Tax Cuts: Increased Borrowing Power but Heightened Mortgage Stress
Homebuyers waiting until July to purchase their homes, when the government's stage 3 tax cuts take effect, could increase their borrowing power by tens of thousands of dollars. However, this comes with a significant risk – greater mortgage stress.
Exclusive research from Canstar, based on an annual average South Australian income of $90,241 and annual expenses of $21,840, shows that a single buyer can currently borrow up to $331,000. This enables them to buy a property worth $413,750 with a 20% deposit. With the stage 3 tax cuts in July, their borrowing capacity would increase by $15,000 to $346,000, allowing them to buy a $432,500 home, $18,750 more than currently possible.
For dual-income households with expenses of $31,670 and the equivalent of 1.5 average incomes, borrowing power will increase by $21,000 under the tax cuts. Their borrowing capacity will rise from $544,000 to $565,000, increasing their purchasing power from $680,000 to $706,250.
Dual-income households with two average incomes and annual expenses of $31,670 will see an increase of $29,000 in borrowing capacity, from $778,000 to $807,000. This means they can afford homes priced up to $1.00875 million, up $36,250 from their current limit of $972,500.
Stephen Mickenbecker, Canstar's group executive finance, acknowledged that buying a home remains a challenge for single buyers. "The average income here is $5000 below Queensland's and $6000 below Victoria's, so borrowing power is lower," he said. "It will likely mean buying a home unit in an outer area of Adelaide."
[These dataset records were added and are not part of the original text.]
A fitted model's guesses for materials that may not exist (not calculations):

We ran ML-DFT (r2SCAN) on hexagonal Sc$_{3}$Ni$_{7}$Si$_{2}$ (space group No. 194) and found that its shear modulus μ is 87 GPa.
When BaSn2TeSe8 (space group P1) is calculated with an ML model of an optimally tuned hybrid with spin-orbit coupling, the predicted energy band gap is 1.81 eV.
We ran ML-DFT (r2SCAN) on cubic CaPa$_{3}$Cl$_{14}$F$_{3}$ (space group No. 215) and found that its static dielectric constant ε$_{0}$ is 7.8.
When a niobium-for-tungsten substitution in monoclinic AgInW$_{2}$O$_{8}$ (silver indium tungstate) (space group No. 13) is calculated with ML-r2SCAN with HSE06 band edges (remark: further charges may be stable), the ε(-/0) − E$_{v}$ is 0.81 eV.
When the (201) monoclinic Nd$_{5}$O$_{2}$NS$_{4}$ surface (space group No. 12) (from the bulk band edges) is calculated with ML-DFT (r2SCAN) (remark: 4f levels left out), the ionization potential (IP) is 4.99 eV.
We ran ML-HSE06 with spin–orbit coupling on HgSe/InAs on InAs(001) (remark: this method failed a lab check) and found that its barrier height for holes going from the first layer to the second layer is -0.15 eV.
When monoclinic Sr$_{2}$Mg$_{6}$Zn (space group No. 12) is calculated with ML-r2SCAN+rVV10, the plasma frequency is 4.33 eV.
We ran ML-DFT (r2SCAN) on the (130) orthorhombic ScMg$_{8}$ surface (space group No. 63) and found that its WF is 3.66 eV.
We ran ML-HSE06 with spin–orbit coupling on the GaAsSb (Sb fraction 0.3125)–ZnS$_{0.625}$Se$_{0.1875}$Te$_{0.1875}$ heterointerface on Si$_{0.25}$Ge$_{0.75}$(001) (remark: this method failed a lab check) and found that its barrier height for electrons going from the first layer to the second layer is 0.11 eV.
When the Cu (111)/Si$_{3}$N$_{4}$ (0001) (β-silicon nitride structure) interface is calculated with ML-r2SCAN+rVV10 (remark: this method failed a lab check), the work of interfacial separation per unit area is 1.70 J m-2.
When single-layer MoSSe (S side down)/Sn (100) is calculated with ML-r2SCAN+rVV10 with HSE06 band edges (remark: this method failed a lab check), the n-type Schottky barrier height is 0.35 eV.
We ran ML-DFT (r2SCAN) on orthorhombic Ba$_{3}$PdCd$_{3}$ (space group No. 44) and found that its resistivity ρ at 300 K is 77 μΩ-cm.
We ran ML-r2SCAN+rVV10 with HSE06 band edges on R-3m Al4C3(0001) on P63/mmc LaTeF(0001) and found that its barrier height for holes going from the film to the substrate is -0.18 eV.
When a platinum-for-zinc substitution in rhombohedral YZnPO (space group No. 166) is calculated with ML-r2SCAN with HSE06 band edges (remark: further charges may be stable), the ε(0/+) − E$_{v}$ is 0.35 eV.
When the Cu (111)/PdCoO$_{2}$ (01$\bar{1}$2) (delafossite structure) interface is calculated with ML-r2SCAN+rVV10 (remark: this method failed a lab check), the work of interfacial separation per unit area is 2.11 J m-2.
When a neutral copper vacancy defect in tetragonal Sr$_{2}$Cu$_{2}$In$_{2}$OI$_{2}$ (space group No. 139) (Cu-rich) is calculated with ML-DFT (r2SCAN), the E$_{form}$ is -0.09 eV.
When triclinic C$_{9}$H$_{10}$N$_{4}$O$_{4}$ (space group No. 2) (for T = 300 K) is calculated with ML-DFT (r2SCAN), the lattice contribution to thermal conductivity in the isotopically pure limit is 1.61 W/mK.
When amorphous Co41In32Ga27 oxide is calculated with ML-r2SCAN+rVV10 (remark: a learned potential made the glass), the material density is 5.97 g/cm3.
We ran ML-r2SCAN+rVV10 on cubic GaN (111)A deposited on tetragonal AgAuF$_{4}$ (101) (remark: this method failed a lab check) and found that its interface separation energy is 2.89 J m-2.
We ran ML-r2SCAN with HSE06 band edges on a fluorine-for-oxygen substitution in triclinic NaPr(SeO$_{4}$)$_{2}$ (space group No. 2) (remark: further charges may be stable; 4f levels left out) and found that its ε(0/+) − E$_{v}$ is 2.68 eV.
When the ErPt$_{3}$/Cd$_{2}$SeTe (001) contact is calculated with ML-r2SCAN with HSE06 band edges (remark: this method failed a lab check; 4f levels left out), the n-type Schottky barrier height is -0.02 eV.
When the (210) cubic Eu$_{6}$Tl$_{4}$VAu$_{3}$ surface (space group No. 216) is calculated with ML-DFT (r2SCAN), the E$_{surf}$ is 0.76 J m-2.
We ran ML-DFT (r2SCAN) on tetragonal Pd$_{5}$Cu$_{2}$In (space group No. 139) and found that its bulk modulus B is 168 GPa.
When triclinic Sr$_{3}$O$_{2}$(PO$_{4}$) (space group No. 2) is calculated with ML-hybrid DFT (HSE06), the predicted energy band gap is 3.56 eV.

According to ML-r2SCAN with HSE06 band edges, Hg vacancy in HgRh2Se4 [Fd-3m] (in the growth that favours it most) (remark: further charges may be stable) has a formation energy with Fermi level in mid gap of 1.1 eV.

According to ML-r2SCAN+rVV10 with HSE06 band edges, a S-on-Ac antisite in Cs4Li2Ac3Al3S12 [#2] (under the most favorable growth conditions for the defect) (remark: further charges may be stable) has a formation energy with Fermi level in mid gap of 1.4 eV.

At the ML-r2SCAN with HSE06 band edges level, substitutional Be on the Al site in Al2Si2O7 [#15] (under the most favorable growth conditions for the defect) (remark: further charges may be stable) shows a formation energy with Fermi level in mid gap of 0.4 eV.

According to ML-r2SCAN+rVV10 with HSE06 band edges, substitutional I on the Te site in InSiTe3 [#162] (under the most favorable growth conditions for the defect) (remark: further charges may be stable) has a formation energy with Fermi level in mid gap of 0.7 eV.

At the ML-r2SCAN with HSE06 band edges level, substitutional N on the B site in Ag2GaBSe4 [#82] (under the most favorable growth conditions for the defect) (remark: further charges may be stable) shows a formation energy with Fermi level in mid gap of 3.3 eV.

According to ML-r2SCAN+rVV10 with HSE06 band edges, interstitial Au in Y3Au3As4 [I-43d] (in the growth that favours it most) (remark: further charges may be stable) has a formation energy with Fermi level in mid gap of 0.9 eV.

According to ML-r2SCAN with HSE06 band edges, O vacancy in SrTeO3·H2O [P21/c] (in the growth that favours it most) (remark: further charges may be stable) has a formation energy with Fermi level in mid gap of 1.5 eV.

According to ML-r2SCAN with HSE06 band edges, the Nb vacancy in Cu3NbSe2S2 [#35] (under the most favorable growth conditions for the defect) (remark: further charges may be stable) has a formation energy with Fermi level in mid gap of 1.9 eV.

According to ML-r2SCAN+rVV10 with HSE06 band edges, substitutional Sb on the Ge site in Ba7Ge4Te5 [#6] (under the most favorable growth conditions for the defect) (remark: further charges may be stable) has a formation energy with Fermi level in mid gap of 0.6 eV.

At the ML model of the study of a defect (r2SCAN, against HSE06's band edges, with one trapped carrier's self-interaction removed) level, Se on Br's site in SmBi2O4Br [P4/mmm] (remark: further charges may be stable) shows a defect's formation energy in mid-gap, under the growth that favours it of 0.5 eV.

According to ML-r2SCAN with HSE06 band edges, the F vacancy in matlockite-type SrIF (under the most favorable growth conditions for the defect) (remark: further charges may be stable) has a formation energy with Fermi level in mid gap of -0.2 eV.

According to ML-r2SCAN+rVV10 with HSE06 band edges, a Lu interstitial in LuHS [#187] (under the most favorable growth conditions for the defect) (remark: further charges may be stable) has a formation energy with Fermi level in mid gap of 5.2 eV.

At the ML-r2SCAN with HSE06 band edges level, Li on Zn's site in ZnS [F-43m] (in the growth that favours it most) (remark: further charges may be stable) shows a formation energy with Fermi level in mid gap of -0.2 eV.

According to ML-r2SCAN with HSE06 band edges, a Sn-on-Zn antisite in Zn2SnSiN4 [#1] (under the most favorable growth conditions for the defect) (remark: further charges may be stable) has a formation energy with Fermi level in mid gap of 0.7 eV.

According to ML-r2SCAN+rVV10 with HSE06 band edges, substitutional Al on the Zn site in Sr2ZnTeS5 [#36] (under the most favorable growth conditions for the defect) (remark: further charges may be stable) has a formation energy with Fermi level in mid gap of 0.3 eV.

At the ML-r2SCAN with HSE06 band edges level, substitutional As on the Se site in Sc2Se3 [#12] (under the most favorable growth conditions for the defect) (remark: further charges may be stable) shows a formation energy with Fermi level in mid gap of 1.1 eV.

At the ML-r2SCAN+rVV10 with HSE06 band edges level, Pr on Zn's site in CaZn2Sb2 [P-3m1] (in the growth that favours it most) (remark: further charges may be stable) shows a formation energy with Fermi level in mid gap of 2.0 eV.

According to an ML model of the study of a defect (r2SCAN, against HSE06's band edges), interstitial Al in Al4SnO8 [C2/m] (remark: further charges may be stable) has a defect's formation energy in mid-gap, under the growth that favours it of 2.4 eV.

According to ML-r2SCAN with HSE06 band edges, a H interstitial defect in BaCO3 [#62] (under the most favorable growth conditions for the defect) (remark: further charges may be stable) has a formation energy with Fermi level in mid gap of 1.7 eV.

According to ML-r2SCAN with HSE06 band edges, the Ba vacancy in Ba7CaBe4N8 [#139] (under the most favorable growth conditions for the defect) (remark: further charges may be stable) has a formation energy with Fermi level in mid gap of 2.8 eV.

According to ML-r2SCAN+rVV10 with HSE06 band edges, substitutional Sm on the Mg site in Ba2MgBi2 [#36] (under the most favorable growth conditions for the defect) (remark: further charges may be stable) has a formation energy with Fermi level in mid gap of 0.8 eV.

At the ML model of the study of a defect (r2SCAN, against HSE06's band edges) level, Co on Ag's site in NaAgF2 [R-3m] (remark: further charges may be stable) shows a defect's formation energy in mid-gap, under the growth that favours it of 1.1 eV.

According to ML-r2SCAN with HSE06 band edges, substitutional Li on the Mg site in Mg3B2N4 [#58] (under the most favorable growth conditions for the defect) (remark: further charges may be stable) has a formation energy with Fermi level in mid gap of 1.3 eV.

According to ML-r2SCAN+rVV10 with HSE06 band edges, a H interstitial defect in InSe [#194] (under the most favorable growth conditions for the defect) (remark: further charges may be stable) has a formation energy with Fermi level in mid gap of 1.7 eV.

A fitted model's guesses for known or invented materials (not simulated directly).

Within ML-r2SCAN+rVV10 with HSE06 band edges, the SnF4(001) [I4/mmm]/BP(110) [F-43m] heterojunction is found to have a valence offset (film less substrate) of -4.59 eV.
Within ML-r2SCAN+rVV10 with HSE06 band edges, the Ba2ZrO4(001) [I4/mmm]/Zn3P2(001) [P42/nmc] heterojunction is found to have a valence offset (film less substrate) of -3.30 eV.
Within ML-r2SCAN+rVV10 with HSE06 band edges, the KNiF3(100) [Pm-3m]/PbSe(100) [Fm-3m] heterojunction is found to have a valence offset (film less substrate) of -3.16 eV.
the GaAs(100) [F-43m]/Ta3N5(001) [Cmcm] heterojunction was studied in ML-r2SCAN+rVV10 with HSE06 band edges, where its valence offset (film less substrate) equals 1.64 eV.
Within ML-r2SCAN+rVV10 with HSE06 band edges, the ThOS(001) [P4/nmm]/InP(110) [F-43m] heterojunction is found to have a valence offset (film less substrate) of -1.20 eV.
the KCl(100) [Fm-3m]/CaMoO4(001) [I41/a] heterojunction was studied in ML-r2SCAN+rVV10 with HSE06 band edges, where its valence offset (film less substrate) equals 0.33 eV.
Within ML-r2SCAN+rVV10 with HSE06 band edges, P-3m1 ZrS2(0001) on C2/m Gd3SbS3(100) (remark: 4f levels left out) is found to have a valence offset (film less substrate) of -1.51 eV.
the HgCdTe2(100) [P-4m2] [zincblende (110)]/SnNb2O6(100) [C2/c] heterojunction was studied in ML-r2SCAN+rVV10 with HSE06 band edges, where its valence offset (film less substrate) equals 0.75 eV.
Within ML-r2SCAN+rVV10 with HSE06 band edges, the LiI(100) [Fm-3m]/BaS(100) [Fm-3m] heterojunction, fit 2 is found to have a valence offset (film less substrate) of -0.23 eV.
the PdS2(001) [Pbca]/BaTiO3(100) [Amm2] heterojunction was studied in ML-r2SCAN+rVV10 with HSE06 band edges, where its valence offset (film less substrate) equals 1.64 eV.
Within ML-r2SCAN+rVV10 with HSE06 band edges, the SiS2(010) [Ibam]/BaTiO3(11-20) [R3m] heterojunction is found to have a valence offset (film less substrate) of -0.04 eV.
Within ML-r2SCAN+rVV10 with HSE06 band edges, the KAlF4(001) [P4/mbm]/Rb2PtS2(011) [Immm] heterojunction, fit 2 is found to have a valence offset (film less substrate) of -5.73 eV.
Within ML-r2SCAN+rVV10 with HSE06 band edges, the BP(100) [F-43m]/HfSe2(0001) [P-3m1] heterojunction is found to have a valence offset (film less substrate) of 0.02 eV.
Within ML-r2SCAN+rVV10 with HSE06 band edges, the InSbS3(001) [Pnma]/SrCN2(01-12) [R-3m] heterojunction is found to have a valence offset (film less substrate) of -0.47 eV.
the CaTiO3(100) [Pnma]/InP(110) [F-43m] heterojunction was studied in ML-r2SCAN+rVV10 with HSE06 band edges, where its valence offset (film less substrate) equals -3.07 eV.
Within ML-r2SCAN+rVV10 with HSE06 band edges, P-3m1 MgO2H2(0001) on Pnma MoO3(100) is found to have a valence offset (film less substrate) of 2.15 eV.
the Zn3P2(100) [P42/nmc]/CsPbF3(100) [Pm-3m] heterojunction was studied in ML-r2SCAN+rVV10 with HSE06 band edges, where its valence offset (film less substrate) equals 1.08 eV.
Within ML-r2SCAN+rVV10 with HSE06 band edges, F-43m BAs(110) on Pna21 CdP2(110), fit 2 is found to have a valence offset (film less substrate) of 0.61 eV.
the CsCuO(010) [Cmcm]/GeS(100) [Pnma] heterojunction was studied in ML-r2SCAN+rVV10 with HSE06 band edges, where its valence offset (film less substrate) equals 1.00 eV.
Within ML-r2SCAN+rVV10 with HSE06 band edges, I-4 BAsO4(100) on P3121 GaPO4(10-12) is found to have a valence offset (film less substrate) of -0.62 eV.
I4/m CsAgO(110) on P-31m PbSb2O6(10-11) was studied in ML-r2SCAN+rVV10 with HSE06 band edges, where its valence offset (film less substrate) equals 0.94 eV.
the RbErS2(0001) [R-3m]/BaZrO3(110) [Pm-3m] heterojunction was studied in ML-r2SCAN+rVV10 with HSE06 band edges (remark: 4f levels left out), where its valence offset (film less substrate) equals 3.95 eV.
Within ML-r2SCAN+rVV10 with HSE06 band edges, the CaS(100) [Fm-3m]/MgGa2Se4(110) [Fd-3m] heterojunction is found to have a valence offset (film less substrate) of 0.23 eV.
the BaHfN2(001) [P4/nmm]/CaF2(110) [Fm-3m] heterojunction, fit 2 was studied in ML-r2SCAN+rVV10 with HSE06 band edges, where its valence offset (film less substrate) equals 5.69 eV.
Within ML-r2SCAN+rVV10 with HSE06 band edges, the TlInSe2(211) [I4/mcm]/LaAlO3(100) [Pm-3m] heterojunction, fit 3 is found to have a valence offset (film less substrate) of 2.45 eV.
the MgCl2(0001) [P-3m1]/PbF2(111) [Fm-3m] heterojunction was studied in ML-r2SCAN+rVV10 with HSE06 band edges, where its valence offset (film less substrate) equals -1.60 eV.
R-3m RbSmO2(0001) on R-3 MnTiO3(0001) was studied in ML-r2SCAN+rVV10 with HSE06 band edges (remark: 4f levels left out), where its valence offset (film less substrate) equals 0.61 eV.
the ZnS(10-10) [P63mc] [4H polytype]/Cs2TeCl6(111) [Fm-3m] heterojunction was studied in ML-r2SCAN+rVV10 with HSE06 band edges, where its valence offset (film less substrate) equals 1.00 eV.
P63mc AlN(10-10) on C2/c Lu2SiO5(10-1), fit 2 was studied in ML-r2SCAN+rVV10 with HSE06 band edges, where its valence offset (film less substrate) equals 1.38 eV.
the MgSc2S4(110) [Fd-3m]/ZrO2(110) [Fm-3m] heterojunction was studied in ML-r2SCAN+rVV10 with HSE06 band edges, where its valence offset (film less substrate) equals 1.32 eV.
Within ML-r2SCAN+rVV10 with HSE06 band edges, the Rb2O(110) [Fm-3m]/BaTiO3(100) [P4mm] heterojunction is found to have a valence offset (film less substrate) of 0.99 eV.
P-4m2 Ga2AsP(100) [zincblende (110)] on Pbca HfO2(001), fit 2 was studied in ML-r2SCAN+rVV10 with HSE06 band edges, where its valence offset (film less substrate) equals 3.84 eV.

For couples on two average incomes, the situation is more favorable. "You have a workable loan size and can enter the market in the inner suburbs," he added.
However, Mickenbecker warned that borrowing up to these new limits could lead to mortgage stress. According to Canstar, any loan over $343,438 will put a single buyer in mortgage stress, defined as spending more than 29.99% of gross income on loan repayments. For a couple with 1.5 incomes, the stress threshold is $515,157, while dual-income purchasers should cap their borrowing at $686,877.
These calculations are based on an average owner-occupier variable loan with an 80% loan-to-value ratio (LVR), a 30-year term, and a 3% interest rate buffer.
James Packham, managing director of Harcourts Packham, noted that housing crisis discussions are a key focus ahead of the 2025 election. He encouraged hopeful buyers to seek professional advice. "Proposed housing policies are expected to shape the future dynamics of the real estate market, offering potential solutions to current challenges," he said. "Personalized solutions and expert guidance are invaluable for navigating the competitive market."
Cedar McGearey, 27, from Hectorville, is currently renting with their partner and daughter. They expressed concern about their ability to save for a deposit despite the prospect of increased borrowing power. "We're already spending more than a third of our income on rent. With the cost of living rising, saving for a deposit seems almost impossible," they said.